Many of these changes are mere modernizations of style; such as would measure some of the modifications which English prose had undergone between the days of Goldsmith and Southey. Some, Franklin might have approved of; others he might have tolerated; but it is safe to presume that very many he would have rejected without ceremony.

A few specimens taken from the first chapter will show the general character of these changes.

It is a curious fact that the very first words of the edition of 1817 are interpolations. It commences:

"To William Franklin, Governor of New Jersey. "Dear Son, &c."

The autograph commences with "Dear Son," naming no person.

Though William was the Doctor's only surviving son, and in 1771, when this was commenced, was also Governor of New Jersey, it is very unlikely that the Doctor would have given his son any titles in addressing him a communication of this domestic and confidential character. This improbability is increased by the circumstance that at the time this manuscript was revised and copied to be sent to his friend Le Veillard, William Franklin not only was not Governor of New Jersey, but was not living upon terms even of friendly correspondence with his father. The fact that the French version commences with "Mon cher fils," omitting the name and title, leaves no doubt that the titles were added by the editor in the edition of 1817.

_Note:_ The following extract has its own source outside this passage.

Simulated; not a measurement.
{"step": "Ir(CH2CHCH2)(CO)* → Ir(CO)* + CH2CHCH2*", "face": "Ir(211)", "about": "Part of a network of reactions for the thermal atomic layer deposition of Ir on itself. The slab was cut from the crystal at rev-vdW-DF2's lattice (a = 3.859 Å), and is 8.5 Å thick, with its lowest 50% of atoms held. It has (111) terraces three atoms wide, between (100) steps. In rev-vdW-DF2's tests of this slab with Cl, CO and an adatom, a finer k-mesh than the energies' moved an energy of adsorption by up to 0.008 eV (0.4%), a wider cell (where the site was the same) by 0.009 eV (0.5%), and more held layers by 0.02 eV (1.2%), where the percentages are of those energies' mean size.", "method": "Plane-wave PAW DFT in our DFT code. rev-vdW-DF2 made the structures and vibrations, from starts that learned potentials proposed, and r²SCAN+rVV10, optB88-vdW and RPBE are single points on those structures. optB88-vdW is close kin to rev-vdW-DF2, so their agreement shows little, and RPBE has no dispersion, so it binds large fragments too weakly. A star marks what is adsorbed. Each fragment is alone in its cell on a clean face, where a film that grows is crowded and rough. Energies are electronic, with no zero-point energy unless they say so. The slab is Ir72, with its lowest 36 atoms held, in a cell of 1.09 nm² by 25 Å, with a dipole correction. Its k-mesh is 2×2 shifted for structures and 3×3 shifted for energies, which are extrapolated from a Gaussian smearing of 0.2 eV. Each energy had a search for lower electronic states. rev-vdW-DF2's also tested for a magnet, and the other methods have spin only where it found one. Reactants and products are each at their lowest found, and apart, from runs that aren't among those timed here. Atoms count as bonded within 1.22 times the sum of their covalent radii plus 0.1 Å, and hollows of different stacking aren't told apart.", "search": "The learned potential PET-MAD began 32 scans, and refined the lowest, which it also tried at 24 other places. Another learned potential climbed from 32 copies of the lowest tops. DFT tried 1 of the lowest paths, and a lower one may exist. Moves between sites and conformers are taken to be faster than the step. One calculator jumped between all these structures, which is the likely cause of any warning on its trajectory's energy.", "known_errors": ["Against 15 barriers of small molecules on Ru, Rh, Ir and NiAl, derived from measurements (three are those of functionals that match molecular beams, one of them RPBE), the mean absolute error was 0.41 eV (46% of the mean size) in rev-vdW-DF2, 0.50 (55%) in r²SCAN+rVV10, 0.35 (39%) in optB88-vdW and 0.16 (18%) in RPBE. On average rev-vdW-DF2 put the 7 from the gas 0.56 eV (77%) too low, the 5 splittings on the surface 0.29 eV (31%) too low and the 3 recombinations 0.28 eV (22%) too high. In rev-vdW-DF2, 29 differences between them of over 0.2 eV (0.87 on average) were 58% off, and 86% had the right sign. So rev-vdW-DF2 missed our pass mark (0.2 eV and 25%, with differences under 50% off and 85% right in sign). RPBE met it. Trends between faces are barely tested. No measured case had a halogen, a precursor or a large ligand, or was on Mo or a silicide.", "In all 26 whole reactions that were checked against tabulated enthalpies (of metal halides, carbonyls and RuO₄), all four methods put the way from the gaseous precursor to the film too far uphill, by a mean 1.6 to 1.9 eV a molecule (47% to 57% of the mean size). Their spread doesn't show this error, and how it's shared among the steps is unknown.", "A random 162 steps were searched again on PET-MAD alone, about three times as hard and from another seed. In rev-vdW-DF2 its top was over 0.1 eV lower (about 14% of a typical barrier) in 24, and that much higher in 11. Only 10 of the lower ones were converged saddles that lead to the products, and those were at most 0.5 eV lower.", "As a test of the program alone, VASP made r²SCAN+rVV10 single points on the same structures for 83 steps of smaller fragments without spin. Its barriers differed from our DFT code's by a mean 0.003 eV (0.5% of their mean size), and by at most 0.01."], "outcome": "The top is a saddle that was converged on DFT's forces, with a negative curvature along its mode. DFT relaxations from its two sides gave the structures before and after it.", "top_above_the_reactants_eV": {"rev-vdW-DF2": 0.12, "r²SCAN+rVV10": 0.09, "optB88-vdW": 0.14, "RPBE": 0.14, "range": "0.05 eV, 41% of their mean size (0.05 eV without RPBE)"}, "reaction_energy_eV": {"rev-vdW-DF2": -0.4, "r²SCAN+rVV10": -0.48, "optB88-vdW": -0.38, "RPBE": -0.51, "range": "0.13 eV, 29% of their mean size (0.10 eV without RPBE)", "signs": "agree"}, "rates": {"about": "By transition-state theory, at kT/h over the highest in free energy of the top and the two sides, with no tunnelling, diffusion or count of equivalent paths. Where two fragments meet, a constant is per site, and is to be multiplied by both coverages. The adsorbate's atoms vibrate harmonically on a rigid slab, with imaginary modes and those under 50 cm⁻¹ raised to that, which understates the entropy of what is loosely bound.", "°C": [200, 300, 400], "forward": {"rev-vdW-DF2_zero_point_change_to_the_top_eV": -0.01, "rev-vdW-DF2_prefactor_over_the_top_at_300_°C_per_s": "2.9e+12", "log10_rate_constant_per_s": {"rev-vdW-DF2": [11.3, 11.5, 11.7], "r²SCAN+rVV10": [11.6, 11.8, 11.9], "optB88-vdW": [11.0, 11.3, 11.5], "RPBE": [11.1, 11.3, 11.5], "range": [0.6, 0.5, 0.4], "range_without_RPBE": [0.6, 0.5, 0.4]}}, "backward": {"rev-vdW-DF2_zero_point_change_to_the_top_eV": -0.03, "rev-vdW-DF2_prefactor_over_the_top_at_300_°C_per_s": "1.8e+12", "log10_rate_constant_per_s": {"rev-vdW-DF2": [7.1, 8.0, 8.6], "r²SCAN+rVV10": [6.6, 7.6, 8.3], "optB88-vdW": [7.0, 7.9, 8.6], "RPBE": [5.7, 6.8, 7.7], "range": [1.4, 1.2, 0.9], "range_without_RPBE": [0.5, 0.4, 0.3]}}}, "in_rev-vdW-DF2": {"apart": {"Ir(CH2CHCH2)(CO)*": "Ir to 5 Ir; C to 1 Ir (×2)", "Ir(CO)*": "Ir to 5 Ir", "CH2CHCH2*": "C to 1 Ir (×2); C to 2 Ir"}, "along_the_path": {"before": {"eV_against_the_top_on_the_structures_mesh": -0.12, "parting_Ir1–C7_Å": 2.14, "bonded": "Ir to 5 Ir; C to 1 Ir (×2)"}, "top": {"eV_against_the_top_on_the_structures_mesh": 0.0, "parting_Ir1–C7_Å": 2.27, "bonded": "Ir to 5 Ir; C to 1 Ir (×3)"}, "after": {"eV_against_the_top_on_the_structures_mesh": -0.22, "parting_Ir1–C7_Å": 3.43, "bonded": "Ir to 5 Ir; C to 1 Ir (×3)"}}, "at_the_top": {"bonds_to_the_slab_Å": {"Ir1–Ir(s)": [2.62, 2.67, 2.72, 2.72, 2.74], "C2–Ir(s)": [2.1], "C5–Ir(s)": [2.21], "C7–Ir(s)": [2.49]}, "own_bonds_Å": {"C2–C5": 1.48, "Ir1–C7": 2.27, "C5–C7": 1.46, "Ir1–C10": 1.85, "C10–O11": 1.16}, "bader_charge_e": -0.08, "bader_charges_e": {"Ir1": 0.23, "C2": -0.12, "C5": -0.09, "C7": -0.15, "C10": 0.92, "O11": -1.11}, "work_function_eV": {"clean": 5.53, "with_it": 4.98}, "d_band_centre_of_the_bonded_atoms_when_clean_eV": -2.07, "largest_move_of_a_slab_atom_Å": 0.13, "wavenumbers_cm-1": "127i 52 64 83 96 108 125 137 317 381 406 443 477 511 531 649 676 844 897 947 996 1015 1143 1172 1330 1363 1393 1960 2846 2951 3011 3028 3071", "structure_Å": "Ir1 0.00 0.00 0.86; C2 1.92 -3.62 1.97; H3 2.71 -2.86 2.02; H4 2.14 -4.48 2.62; C5 0.55 -3.09 2.11; H6 -0.17 -3.79 2.54; C7 0.28 -1.68 2.36; H8 1.19 -1.10 2.60; H9 -0.56 -1.51 3.05; C10 -0.71 1.15 2.12; O11 -1.17 1.89 2.89; Ir(s) -0.97 0.89 -1.40; Ir(s) 1.18 -0.87 -1.37; Ir(s) 1.48 1.71 -0.65; Ir(s) -0.28 -2.63 0.13; Ir(s) -2.43 -0.90 0.02; Ir(s) 1.80 -4.40 0.03"}}, "run_times": ["a search for a fragment's poses with the learned potential PET-MAD (83 atoms): 511 s on 16 vCPUs (AMD EPYC).", "a search for a step's saddles with the learned potential PET-MAD (83 atoms): 1,785 s on 16 vCPUs (Intel Xeon).", "rev-vdW-DF2 search for a saddle and its ends in our DFT code, with the learned potential PET-MAD choosing the steps (83 atoms): 741 s on 16 vCPUs (Intel Xeon).", "rev-vdW-DF2 relaxation of a slab in our DFT code (72 atoms): 37 s on 16 vCPUs (AMD EPYC).", "rev-vdW-DF2 single point on a slab in our DFT code, with a search for lower electronic states, 3 runs (72 to 83 atoms): 23 to 381 s each on 16 vCPUs (AMD EPYC).", "r²SCAN+rVV10 single point on a slab in our DFT code, with a search for lower electronic states, 2 runs (72 to 83 atoms): 120 to 665 s each on 16 vCPUs (AMD EPYC, Intel Xeon).", "optB88-vdW single point on a slab in our DFT code, with a search for lower electronic states, 2 runs (72 to 83 atoms): 48 to 91 s each on 16 vCPUs (AMD EPYC, Intel Xeon).", "RPBE single point on a slab in our DFT code, with a search for lower electronic states, 2 runs (72 to 83 atoms): 37 to 58 s each on 16 vCPUs (AMD EPYC, Intel Xeon).", "searches for saddles and their ends with a learned potential, and not DFT (83 atoms): 41 s on one shared H100.", "rev-vdW-DF2 force constants of an adsorbate by finite differences in our DFT code, 2 runs (83 atoms): 639 to 837 s each on 16 vCPUs (AMD EPYC, Intel Xeon)."]}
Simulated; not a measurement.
{"formula": "Y4Zn2InAl", "space_group": "R-3m", "property": "Bader charges", "method": {"name": "r²SCAN, with Bader's analysis of the density", "program": "our DFT code", "known_error": "In our tests on over 100 crystals, our DFT code's and VASP's mean charges of an element differed by 0.01 e in the median, and by about 0.3 e at most, in perchlorates, where our DFT code's match a calculation with all the electrons."}, "notes": ["A Bader charge is not an oxidation state: in a salt it's usually smaller, and in an alloy it also counts how the atoms share the space.", "Our own script averages the atoms' charges, and gives any maximum of the density on a bond between two like atoms of a non-metal or metalloid to those atoms.", "Electrons between the atoms, as in an electride, count as an atom's unless the density has a maximum there."], "structure": {"cell": {"a": 5.131, "c": 25.174}, "sites": [["Y", "6c", 0, 0, 0.1275], ["Y", "6c", 0, 0, 0.3776], ["Zn", "6c", 0, 0, 0.2492], ["In", "3a", 0, 0, 0], ["Al", "3b", 0, 0, 0.5]], "relaxed_in": "r²SCAN", "starting_structure": "a calculated one from the Alexandria database"}, "values": {"mean_charges_e": {"Y": 1.43, "Zn": -1.16, "In": -1.71, "Al": -1.69}, "mean_basin_volumes_Å3": {"Y": 17.9, "Zn": 26.4, "In": 35.1, "Al": 31.8}}, "ground_state": {"method": "r²SCAN", "program": "our DFT code", "energy_above_hull_meV_per_atom": 20, "magnetic_order": "none"}, "run_times": {"this_property": ["Our DFT code, r²SCAN single point with Bader charges (8 atoms, 500 k-points): 17 s on 4 vCPUs (AMD EPYC)."]}}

(From the Edition of 1817, p. 1.*) Imagining it may be equally agreeable to you to learn the circumstances of my life, many of which you are unacquainted with, and expecting the enjoyment of a few weeks' uninterrupted leisure, I sit down to write them. Besides, there are some other inducements that excite me to this undertaking. From the poverty and obscurity in which I was born, and in which I passed my earliest years, I have raised myself to a state of affluence and some degree of celebrity in the world. As constant good fortune has accompanied me even to an advanced period of life, my posterity will perhaps be desirous of learning the means which I employed, and which, thanks to Providence, so well succeeded with me. They may also deem them fit to be imitated, should any of them find themselves in similar circumstances.

(From the Edition of 1817, p. 4.)

My grandfather Thomas, who was born 1598, lived at Ecton till he was too old to continue his business, when he retired to Banbury in Oxfordshire to the house of his son John with whom my father served an apprenticeship. There my uncle died and lies buried.

(From the Autograph, p. 1.) Imagining it may be equally agreeable to you to know the circumstances of my life, many of which you are yet unacquainted with, and expecting a week's uninterrupted leisure in my present country retirement, I sit down to write them for you.

To which I have besides some other inducements. Having emerged from the poverty and obscurity in which I was born and bred to a state of affluence and some degree of reputation in the world, and having gone so far through life with a considerable share of felicity, the conducing means I made use of, which, with the blessing of God, so well succeeded, my posterity may like to know, as they may find some of them suitable to their own situations, and therefore fit to be imitated.

(From the Autograph, p. 1.)

My grandfather Thomas, who was born in 1598, lived at Ecton till he grew too old to follow business longer when he went to live with his son John, a dyer, at Banbury in Oxfordshire with whom my father served an apprenticeship. There my grandfather died and lies buried.

* Whenever I shall have occasion to cite the edition of 1817, reference will be made to the American edition of this work, in six vols., published in Philadelphia in 1818.